Frayn's father still managed to be a supportive father, even after the tragic death of his beloved wife. In fact, Frayn credits his father with getting him into writing. When Frayn was about 6 or 7 years old, his father came across an essay that he had written for school, titled "The House I Should Like To Live In When I Grow Up."

"My father read it and said to me, perhaps you ought to be a journalist," Frayn remembers. "Maybe it lodged in the back of my mind, maybe it's one of the things that made me interested in writing."

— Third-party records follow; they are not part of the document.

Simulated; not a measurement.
{"formula": "KLiSrBr4", "space_group": "P2_1/m", "property": "Bader charges", "method": {"name": "r²SCAN+rVV10, with Bader's analysis of the density", "program": "our DFT code", "known_error": "In our tests on over 100 crystals, our DFT code's and VASP's mean charges of an element differed by 0.01 e in the median, and by about 0.3 e at most, in perchlorates, where our DFT code's match a calculation with all the electrons."}, "notes": ["A Bader charge is not an oxidation state: in a salt it's usually smaller, and in an alloy it also counts how the atoms share the space.", "Our own script averages the atoms' charges, and gives any maximum of the density on a bond between two like atoms of a non-metal or metalloid to those atoms.", "The remaining notes are on the crystal's structure and ground state.", "The gap of a halide in r²SCAN+rVV10 is typically 25 to 35% too narrow, by our tests."], "structure": {"cell": {"a": 7.088, "b": 7.183, "c": 8.843, "beta": 108.42}, "sites": [["K", "2e", 0.2508, 0.25, 0.4399], ["Li", "2e", 0.7302, 0.25, 0.808], ["Sr", "2e", 0.2716, 0.25, 0.943], ["Br", "2e", 0.9296, 0.25, 0.6301], ["Br", "2e", 0.9354, 0.25, 0.0895], ["Br", "4f", 0.4886, 0.5054, 0.7675]], "relaxed_in": "r²SCAN+rVV10", "starting_structure": "a calculated one from the Alexandria database"}, "values": {"mean_charges_e": {"K": 0.86, "Li": 0.88, "Sr": 1.6, "Br": -0.84}, "mean_basin_volumes_Å3": {"K": 22.5, "Li": 3.5, "Sr": 19.8, "Br": 42.0}}, "ground_state": {"method": "r²SCAN+rVV10", "program": "our DFT code", "energy_above_hull_meV_per_atom": 39, "magnetic_order": "none"}, "run_times": {"this_property": ["Our DFT code, r²SCAN+rVV10 single point with Bader charges (14 atoms, 96 k-points): 15 s on 16 vCPUs (Intel Xeon)."]}}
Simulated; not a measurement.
{"formula": "SrAu2Sn2", "space_group": "I4/mmm", "property": "Mössbauer parameters", "of": {"nucleus": "119Sn"}, "method": {"name": "r²SCAN", "program": "dft", "known_error": "In our tests its isomer shifts missed 27 measured ones by 0.12 mm/s on average, and its splittings were typically a quarter off, and too large for tin(II)."}, "notes": ["The parameters are for atoms at rest. Velocities are for the γ ray of 23.87 keV. The splitting has the sign of eQVzz, for the excited level's tabulated quadrupole moment Q of −132 mb (Stone, IAEA, INDC(NDS)-0833, 2021).", "The isomer shift is against CaSnO₃ or SnO₂, from the density at the nucleus by a straight line that is fitted to the measured shifts of 27 sites. How well it ranks similar crystals hasn't been tested.", "Spin–orbit coupling is left out, which can move the gradients at and beside Au and Sn. In our tests it moved some heavy elements' by next to nothing, and Bi's in Bi₂Se₃ by over half."], "caution": "The crystal's structure or ground state is in some doubt; see the notes after the results.", "values": {"sites": {"Sn": {"isomer_shift_mm_per_s": 2.2, "quadrupole_splitting_mm_per_s": 0.92, "Vzz_1e21_V_per_m2": -11.1, "asymmetry": 0, "Vzz_axis": "along c"}}}, "structure": {"cell": {"a": 4.613, "c": 11.92}, "sites": [["Sr", "2a", 0, 0, 0], ["Au", "4e", 0, 0, 0.3859], ["Sn", "4d", 0, 0.5, 0.25]], "relaxed_in": "r²SCAN", "starting_structure": "a calculated one from the Alexandria database"}, "ground_state": {"method": "r²SCAN", "program": "dft", "energy_above_hull_meV_per_atom": 48, "magnetic_order": "none"}, "notes_on_the_results": {"notes": ["By Löwdin's projections, Sn's valence shell holds 1.53 s and 2.78 p electrons, of which the p orbital along the axis of Vzz holds 1.07 electrons, and the two across it 0.85 each on average. These counts move charge from anions to cations, so they compare only between sites with like neighbours, and to about 0.03 electron. In our tests such counts followed large changes of a gradient, but not always those of about 10%. In a few test crystals an s electron was worth about +3.6 mm/s of shift, and a p electron −0.4.", "The remaining notes are on the crystal's structure and ground state.", "The crystal lies 48 meV per atom above another structure of this formula, one from the Materials Project in space group P4/nmm."]}, "run_times": {"this_property": ["r²SCAN single point with electric field gradients, 2 runs (5 atoms): 25 s (1,600 k-points) and 52 s (3,087 k-points) on 4 vCPUs (Intel Xeon).", "r²SCAN single point (5 atoms, 800 k-points): 27 s on 4 vCPUs (Intel Xeon).", "Together these used 6.9 vCPU-minutes."]}}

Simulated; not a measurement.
{"formula": "BiMg2ScO6", "space_group": "R3", "property": "spin–orbit splittings at the band edges", "method": {"name": "r²SCAN with spin–orbit coupling", "program": "dft", "known_error": "In our tests on 11 semiconductors with no atom heavier than tellurium, r²SCAN's split-off energies were typically 5% under the measured ones (in Carrier and Wei, arXiv:cond-mat/0403409), while its gaps are usually too narrow, and its spin splittings have had only one test against measurement (Sakano et al., arXiv:1205.3005)."}, "notes": ["The bands, and so the gap, were made self-consistent with spin–orbit coupling, with no atom moved.", "Coordinates of k are in the reciprocal axes of the conventional cell.", "The remaining notes are on the crystal's structure and ground state.", "The gap in r²SCAN is typically 20 to 30% too narrow, by our tests."], "structure": {"cell": {"a": 5.294, "c": 14.24}, "sites": [["Bi", "3a", 0, 0, 0], ["Mg", "3a", 0, 0, 0.2075], ["Mg", "3a", 0, 0, 0.7069], ["Sc", "3a", 0, 0, 0.4955], ["O", "9b", 0.034, 0.6692, 0.7683], ["O", "9b", 0.0336, 0.3659, 0.2687]], "relaxed_in": "r²SCAN", "starting_structure": "a calculated one from the Alexandria database"}, "values": {"r²SCAN_gap_without_the_coupling_eV": 2.58, "r²SCAN_gap_with_the_coupling_eV": 2.6, "valence_top_at": "near k = (0.11, 0.21, 0.05)", "conduction_bottom_at": "Γ", "valence_spin_splitting_meV": 9, "conduction_spin_splitting_meV": 0, "conduction_spin_splitting_coefficient_α_eV_Å": "under 0.05"}, "ground_state": {"method": "r²SCAN", "program": "dft", "energy_above_hull_meV_per_atom": 5, "magnetic_order": "none"}, "notes_on_the_results": {"notes": ["Without the coupling, neither edge is a threefold level that lies clear of the other bands, so no split-off energy is given.", "Spins at the valence edge: the band's two branches lie 8.5 meV apart. The edge is a valley away from the k-points at which time reversal makes them meet, so it has no linear coefficient. Of such points the band comes nearest to the edge at Γ, 75 meV lower, near which its branches part by 2αk, with α of 0.17 eV Å along [0 0 1] and next to nothing across it.", "Spins at the conduction edge: the band's two branches lie within 1 meV of each other. Near Γ they have no splitting that is linear in k, or one with a coefficient under 0.05 eV Å. The fit gives about 0.021, which is too small to be resolved here."]}, "run_times": {"this_property": ["r²SCAN+SOC single point with band energies (10 atoms, 98 k-points, with a search for the band edges over many further k-points): 19 s on 16 vCPUs (AMD EPYC)."]}}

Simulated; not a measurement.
{"formula": "UOSeBr", "space_group": "R3m", "property": "Bader charges", "method": {"name": "r²SCAN+rVV10, with Bader's analysis of the density", "program": "our DFT code", "known_error": "In our tests on over 100 crystals, our DFT code's and VASP's mean charges of an element differed by 0.01 e in the median, and by about 0.3 e at most, in perchlorates, where our DFT code's match a calculation with all the electrons."}, "notes": ["A Bader charge is not an oxidation state: in a salt it's usually smaller, and in an alloy it also counts how the atoms share the space.", "Our own script averages the atoms' charges, and gives any maximum of the density on a bond between two like atoms of a non-metal or metalloid to those atoms.", "The values leave out spin–orbit coupling.", "The remaining notes are on the crystal's structure and ground state.", "A partly filled 5f shell has several states in r²SCAN, and a calculation can end in one that is up to 0.1 eV per atom above the lowest, with another gap and another ranking of the magnetic orders.", "The ground state's moments on uranium are the spins alone, without the orbital moments that spin–orbit coupling brings. The real moments on uranium, and their order, may be quite different, or they may vanish.", "r²SCAN puts the filled 5f levels of uranium too high and the empty ones too low, so the real gap may be much wider than r²SCAN's, as it was by 1.5 to 2 eV in our tests of three dioxides.", "The ground state's two gaps alone don't show whether spin–orbit coupling has inverted the bands.", "With spin–orbit coupling a gap in r²SCAN+rVV10 is usually too narrow, unless the bands are inverted, so it needn't be nearer the real one than the gap without.", "r²SCAN+rVV10 can choose the wrong magnetic order, or give one to a crystal that really has none."], "caution": "Some of these results are doubtful; see the notes after them.", "values": {"mean_charges_e": null}, "structure": {"cell": {"a": 3.821, "c": 21.134}, "sites": [["U", "3a", 0, 0, 0], ["O", "3a", 0, 0, 0.3243], ["Se", "3a", 0, 0, 0.7529], ["Br", "3a", 0, 0, 0.5633]], "relaxed_in": "r²SCAN+rVV10", "starting_structure": "a calculated one from the Alexandria database"}, "ground_state": {"method": "r²SCAN+rVV10", "program": "our DFT code", "energy_above_hull_meV_per_atom": 100, "magnetic_order": "ferromagnetic", "kind_of_order_is_decided_in_this_method": false}, "notes_on_the_results": {"notes": ["A run for this analysis departs from the ground state's: the energy differs by over 25 meV per atom. So one of the two isn't converged, or they are in different states. For that reason its figures, which follow, don't count as the crystal's values.", "Bader charges, in e, as each element's mean: U +2.37, O −1.16, Se −0.68 and Br −0.54.", "The atoms' regions have mean volumes, in Å³, of: U 16.9, O 10.4, Se 30.4 and Br 31.4.", "The remaining notes are on the crystal's structure and ground state.", "The gap depends on the magnetic order: on the k-points of the final runs in r²SCAN+rVV10, an order with opposed spins at +1.9 meV per U has a gap about 0.3 eV wider than the given order's."]}, "run_times": {"this_property": ["Our DFT code, r²SCAN+rVV10 single point with Bader charges (16 atoms, 128 k-points, spin-polarised): 85 s on 16 vCPUs (AMD EPYC)."]}}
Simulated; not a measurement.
{"formula": "RbAg2F3", "space_group": "Pmmn", "property": "effective masses", "method": {"name": "r²SCAN without spin–orbit coupling or phonons, as the bare bands' conductivity masses, averaged over each edge's carriers at 300 K", "program": "The DFT code and BoltzTraP2 26.3.1"}, "notes": ["A carrier's mass is the harmonic mean over directions.", "The distance to the next band is the least at one k-point, among the states within 0.1 eV of the edge.", "Coordinates of k are in the reciprocal axes of the conventional cell.", "The remaining notes are on the crystal's structure and ground state.", "r²SCAN puts Cu's and Ag's filled d levels too high, so such a compound's gap is typically 1 to 2 eV too narrow, and can close."], "caution": "Some of these results are doubtful; see the notes after them.", "values": {"electron_mass_mₑ": 0.51, "electron_masses_by_direction_mₑ": {"along b": 0.46, "along c": 0.48, "along a": 0.61}, "electron_density_of_states_mass_mₑ": 0.51, "effective_density_of_conduction_states_at_300_K_per_cm3": 9e+18, "conduction_bottom_at": "Γ", "distance_to_the_next_conduction_band_eV": 0.9, "hole_mass_mₑ": 2.2, "hole_masses_by_direction_mₑ": {"along c": 0.83, "along b": 10, "along a": 15}, "hole_density_of_states_mass_mₑ": 6.5, "effective_density_of_valence_states_at_300_K_per_cm3": 4.1e+20, "valence_top_at": "near k = (0.38, 0, 0.5)", "distance_to_the_next_valence_band_eV": 0.0}, "structure": {"origin_choice": 2, "cell": {"a": 3.467, "b": 12.597, "c": 4.73}, "sites": [["Rb", "2a", 0.25, 0.25, 0.2155], ["Ag", "4e", 0.25, 0.5656, 0.2802], ["F", "2b", 0.25, 0.75, 0.2867], ["F", "4e", 0.25, 0.5718, 0.782]], "relaxed_in": "r²SCAN", "starting_structure": "a calculated one from the Alexandria database"}, "ground_state": {"method": "r²SCAN", "program": "dft", "energy_above_hull_meV_per_atom": 33, "magnetic_order": "none"}, "notes_on_the_results": {"notes": ["The gap of these bands, 0.72 eV, is well under HSE06's with spin–orbit coupling, 2.03, so their edges may be other states than the real ones, or have other shapes."], "on_the_method": {"known_error": "These bands' gap is far from HSE06's, which our tests don't cover, and a light band's mass can then be off by a factor of two or more."}}, "run_times": {"this_property": ["r²SCAN single point with band energies, 3 runs (12 atoms, 112 k-points): from 9 s (bands at 1 k-point) to 19 s (bands at 60 k-points) on 4 vCPUs (Intel Xeon), summing to 40 s.", "r²SCAN single point with band energies, 4 runs (12 atoms, 112 k-points): from 7 s (bands at 248 k-points) to 20 s (bands at 320 k-points) on 16 vCPUs, summing to 54 s.", "BoltzTraP2, band interpolation and Boltzmann transport (12 atoms, 6 bands, 513 irreducible k-points): 24 s on 4 vCPUs (Intel Xeon).", "Together these used 19 vCPU-minutes."]}}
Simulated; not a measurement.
{"formula": "Ba3In2(PO4)4", "space_group": "P2_1/c", "property": "band gap under pressure", "method": {"name": "r²SCAN, from cells of slightly less and more volume with the shape and atoms relaxed, at 0 K", "program": "dft", "known_error": "In our tests of r²SCAN on nine mostly stiff crystals without moments, the gap's dE/d ln V was on average 1.0 eV from the measured one and its dE/dP 7 meV per GPa, though a soft crystal's error per GPa can be many times that."}, "notes": ["The remaining notes are on the crystal's structure and ground state.", "The gap in r²SCAN is typically 20 to 30% too narrow, by our tests."], "values": {"gap_slope_with_pressure_meV_per_GPa": 84.3, "gap_slope_with_log_volume_eV": -4.42, "least_direct_gap_slope_with_log_volume_eV": -4.42, "hydrostatic_bulk_modulus_GPa": 52.5}, "structure": {"cell": {"a": 8.781, "b": 9.673, "c": 9.177, "beta": 114.71}, "sites": [["Ba", "2a", 0, 0, 0], ["Ba", "4e", 0.2705, 0.1823, 0.4373], ["In", "4e", 0.2593, 0.6292, 0.2601], ["P", "4e", 0.0432, 0.6308, 0.8623], ["P", "4e", 0.4157, 0.5855, 0.679], ["O", "4e", 0.0356, -0.0085, 0.7193], ["O", "4e", 0.0849, 0.7039, 0.733], ["O", "4e", 0.081, 0.221, 0.6046], ["O", "4e", 0.2019, 0.5918, 0.0118], ["O", "4e", 0.2942, 0.623, 0.5063], ["O", "4e", 0.341, 0.0366, 0.232], ["O", "4e", 0.4068, 0.0554, 0.8098], ["O", "4e", 0.4396, 0.7131, 0.7908]], "relaxed_in": "r²SCAN", "starting_structure": "a calculated one from the Materials Project"}, "ground_state": {"method": "r²SCAN", "program": "dft", "energy_above_hull_meV_per_atom": 0, "band_gap_eV": 4.76, "magnetic_order": "none"}, "notes_on_the_results": {"notes": ["With 2% less and more volume (steps of 0.02 in ln V), and the shape and atoms relaxed, the pressure changes by +1.21 and −0.89 GPa, which is a bulk modulus of 52.5 GPa. Each 1% of volume changes a by 0.71%, b by 0.23% and c by 0.21%, and the angles too.", "The r²SCAN gap changes by +90 meV when squeezed and by −87 meV when stretched, so dE/d ln V is −4.42 eV and dE/dP is 84.3 meV per GPa.", "The gap stays direct, so the least direct gap has nearly the same slope."]}, "run_times": {"this_property": ["r²SCAN relaxation in a fixed cell, 9 runs (50 atoms, 60 k-points): from 38 s (5 steps) to 82 s (6 steps) on 16 vCPUs (AMD EPYC), summing to 9.0 min.", "r²SCAN single point with band energies, 3 runs (50 atoms, 16 k-points, bands at 56 k-points): 34 to 38 s each on 16 vCPUs (AMD EPYC), summing to 1.8 min.", "Together these used 2.9 vCPU-hours."]}}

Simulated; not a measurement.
{"formula": "TlSnIF2", "space_group": "P2_1/m", "property": "Bader charges", "method": {"name": "r²SCAN+rVV10, with Bader's analysis of the density", "program": "our DFT code", "known_error": "In our tests on over 100 crystals, our DFT code's and VASP's mean charges of an element differed by 0.01 e in the median, and by about 0.3 e at most, in perchlorates, where our DFT code's match a calculation with all the electrons."}, "notes": ["A Bader charge is not an oxidation state: in a salt it's usually smaller, and in an alloy it also counts how the atoms share the space.", "Our own script averages the atoms' charges, and gives any maximum of the density on a bond between two like atoms of a non-metal or metalloid to those atoms.", "The values leave out spin–orbit coupling.", "The remaining notes are on the crystal's structure and ground state.", "Without spin–orbit coupling, the gap in r²SCAN+rVV10 of a halide of Tl or Pb is typically about 10% too narrow.", "With spin–orbit coupling a gap in r²SCAN+rVV10 is usually too narrow, so it needn't be nearer the real one than the gap without."], "caution": "The crystal's structure or ground state is in some doubt; see the notes after the results.", "values": {"mean_charges_e": {"Tl": 0.69, "Sn": 1.5, "I": -0.59, "F": -0.8}, "mean_basin_volumes_Å3": {"Tl": 29.3, "Sn": 25.0, "I": 47.1, "F": 15.0}}, "structure": {"cell": {"a": 6.642, "b": 4.383, "c": 9.256, "beta": 101.99}, "sites": [["Tl", "2e", 0.1656, 0.25, 0.4202], ["Sn", "2e", 0.1916, 0.25, 0.9281], ["I", "2e", 0.5924, 0.25, 0.2989], ["F", "2e", 0.9415, 0.25, 0.0551], ["F", "2e", 0.9555, 0.25, 0.7485]], "relaxed_in": "r²SCAN+rVV10", "starting_structure": "a calculated one from the Alexandria database"}, "ground_state": {"method": "r²SCAN+rVV10", "program": "our DFT code", "energy_above_hull_meV_per_atom": 38, "magnetic_order": "none"}, "notes_on_the_results": {"notes": ["The remaining notes are on the crystal's structure and ground state.", "The crystal's relaxation moved far from the starting structure."]}, "run_times": {"this_property": ["Our DFT code, r²SCAN+rVV10 single point with Bader charges (10 atoms, 144 k-points): 38 s on 4 vCPUs (Intel Xeon)."]}}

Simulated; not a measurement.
{"formula": "CsNb4Br11", "space_group": "Pmma", "property": "Bader charges", "method": {"name": "r²SCAN+rVV10, with Bader's analysis of the density", "program": "our DFT code", "known_error": "In our tests on over 100 crystals, our DFT code's and VASP's mean charges of an element differed by 0.01 e in the median, and by about 0.3 e at most, in perchlorates, where our DFT code's match a calculation with all the electrons."}, "notes": ["Sites are numbered by element in the order of the structure's list, and are given only where an element's atoms differ by 0.05 e or more.", "A Bader charge is not an oxidation state: in a salt it's usually smaller, and in an alloy it also counts how the atoms share the space.", "Our own script averages the atoms' charges, and gives any maximum of the density on a bond between two like atoms of a non-metal or metalloid to those atoms."], "caution": "The crystal's structure or ground state is in some doubt; see the notes after the results.", "values": {"mean_charges_e": {"Cs": 0.86, "Nb": 1.37, "Br": -0.58}, "charges_of_unlike_sites_e": {"Nb1": 1.31, "Nb2": 1.43, "Br1": -0.64, "Br2": -0.63, "Br3": -0.52, "Br4": -0.61, "Br5": -0.55}, "mean_basin_volumes_Å3": {"Cs": 37.3, "Nb": 14.5, "Br": 30.8}}, "structure": {"cell": {"a": 16.961, "b": 7.289, "c": 7.014}, "sites": [["Cs", "2e", 0.25, 0, 0.4954], ["Nb", "4g", 0, 0.2934, 0], ["Nb", "4j", 0.1388, 0.5, 0.8787], ["Br", "2f", 0.25, 0.5, 0.584], ["Br", "4i", 0.0849, 0, 0.1379], ["Br", "4j", 0.0873, 0.5, 0.2224], ["Br", "4k", 0.25, 0.2623, 0.0137], ["Br", "8l", 0.0778, 0.245, 0.6777]], "relaxed_in": "r²SCAN+rVV10", "starting_structure": "a measured one from the Crystallography Open Database"}, "ground_state": {"method": "r²SCAN+rVV10", "program": "our DFT code", "energy_above_hull_meV_per_atom": 0, "magnetic_order": "none"}, "notes_on_the_results": {"notes": ["The remaining notes are on the crystal's structure and ground state.", "In r²SCAN+rVV10, a gap as narrow as this crystal's is often half the real one, or less."]}, "run_times": {"this_property": ["Our DFT code, r²SCAN+rVV10 single point with Bader charges (32 atoms, 60 k-points): 37 s on 16 vCPUs (AMD EPYC)."]}}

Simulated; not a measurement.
{"formula": "CaReO3", "space_group": "Imm2", "property": "electric field gradients and quadrupole couplings", "method": {"name": "r²SCAN", "program": "dft", "known_error": "In our tests on 74 crystals, 83 quadrupole couplings of various elements lay typically 10% from the measured ones, and within 25% four times in five, though small ones can be far off."}, "notes": ["The gradients are for atoms at rest. Vzz is the tensor's principal value of largest size. A coupling is the size of eQVzz/h, for the isotope's tabulated quadrupole moment Q (Stone, IAEA, INDC(NDS)-0833, 2021). A site's number counts its element's sites in the structure's order. The gradients are calculated with harder PAW data than usual, which can change the gradients at elements other than Re by about a tenth.", "Spin–orbit coupling is left out, which can move the gradients at and beside Re. In our tests it moved some heavy elements' by next to nothing, and Bi's in Bi₂Se₃ by over half.", "The remaining notes are on the crystal's structure and ground state.", "The gap in r²SCAN is typically 20 to 30% too narrow, by our tests."], "caution": "Some of these results are doubtful; see the notes after them.", "values": {"sites": {"Ca": {"Vzz_1e21_V_per_m2": 2.28, "asymmetry": 0.5, "isotope": "43Ca", "quadrupole_coupling_size_MHz": 2.25, "highest_NQR_line_MHz": 0.47}, "Re": {"Vzz_1e21_V_per_m2": 28.8, "asymmetry": 0.91, "Vzz_axis": "at 88° to its shortest bond (to O)", "isotope": "187Re", "quadrupole_coupling_size_MHz": 1352, "highest_NQR_line_MHz": 363}, "O1": {"Vzz_1e21_V_per_m2": -5.75, "asymmetry": 0.63, "isotope": "17O", "quadrupole_coupling_size_MHz": 3.56, "highest_NQR_line_MHz": 1.0}, "O2": {"Vzz_1e21_V_per_m2": -4.37, "asymmetry": 0.78, "isotope": "17O", "quadrupole_coupling_size_MHz": 2.71, "highest_NQR_line_MHz": 0.742}}}, "structure": {"cell": {"a": 6.115, "b": 10.146, "c": 5.072}, "sites": [["Ca", "4d", 0, 0.1787, 0], ["Re", "4c", 0.313, 0, 0.4866], ["O", "4c", 0.229, 0, 0.1455], ["O", "8e", 0.2496, 0.344, 0.1444]], "relaxed_in": "r²SCAN", "starting_structure": "a calculated one from the Alexandria database"}, "ground_state": {"method": "r²SCAN", "program": "dft", "energy_above_hull_meV_per_atom": 84, "magnetic_order": "none"}, "notes_on_the_results": {"notes": ["By Löwdin's projections, Re's d orbitals hold 5.12 electrons, and dxy + dx²−y² − (dxz + dyz)/2 − dz² is −0.64, with z along the axis of Vzz. These counts move charge from anions to cations, so they compare only between sites with like neighbours, and to about 0.03 electron. A positive imbalance makes Vzz more positive, but uneven p orbitals, which aren't counted, often outweigh it.", "Where the asymmetry is near 1, Vzz's sign and axis say little.", "The remaining notes are on the crystal's structure and ground state.", "The crystal lies 84 meV per atom above another structure of this formula, one from our own calculations in space group Cmcm."]}, "run_times": {"this_property": ["r²SCAN single point with electric field gradients (10 atoms, 240 k-points, 800 eV cutoff): 61 s on 4 vCPUs (Intel Xeon).", "r²SCAN single point (10 atoms, 240 k-points): 11 s on 4 vCPUs (AMD EPYC).", "Together these used 4.8 vCPU-minutes."]}}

Even though his father originally encouraged him to write, Frayn's work in journalism went unrecognized by his father for years. "He never bought the newspaper I worked for, and it was years before he admitted that he had read anything that I had written," Frayn says.

"It was the style then," he explains. "It was thought that you would make them big-headed if you encouraged them too much."

So it was not until Frayn was in his 30s that his father finally commended him. After a series of articles that he had written about Cuba, Frayn's father rang him up and suggested that he write more stories of the kind.

While he didn't overload his children with praise, Frayn's father left his son with other gifts — notably his sense of humor.

"It was a professional resource for him because he used it as a way of getting around his deafness, and I think I picked up that habit of joshing people," says Frayn.

Frayn also believes that he inherited his father's skepticism. "He was not a believer in either religious systems or political systems," Frayn says.

But most importantly, Frayn's father bequeathed him with a stable childhood and a happy life.

"He couldn't help the death of my mother, but he did his best to get around that and to keep the home going. The longer I live, the more grateful I am for that," he says.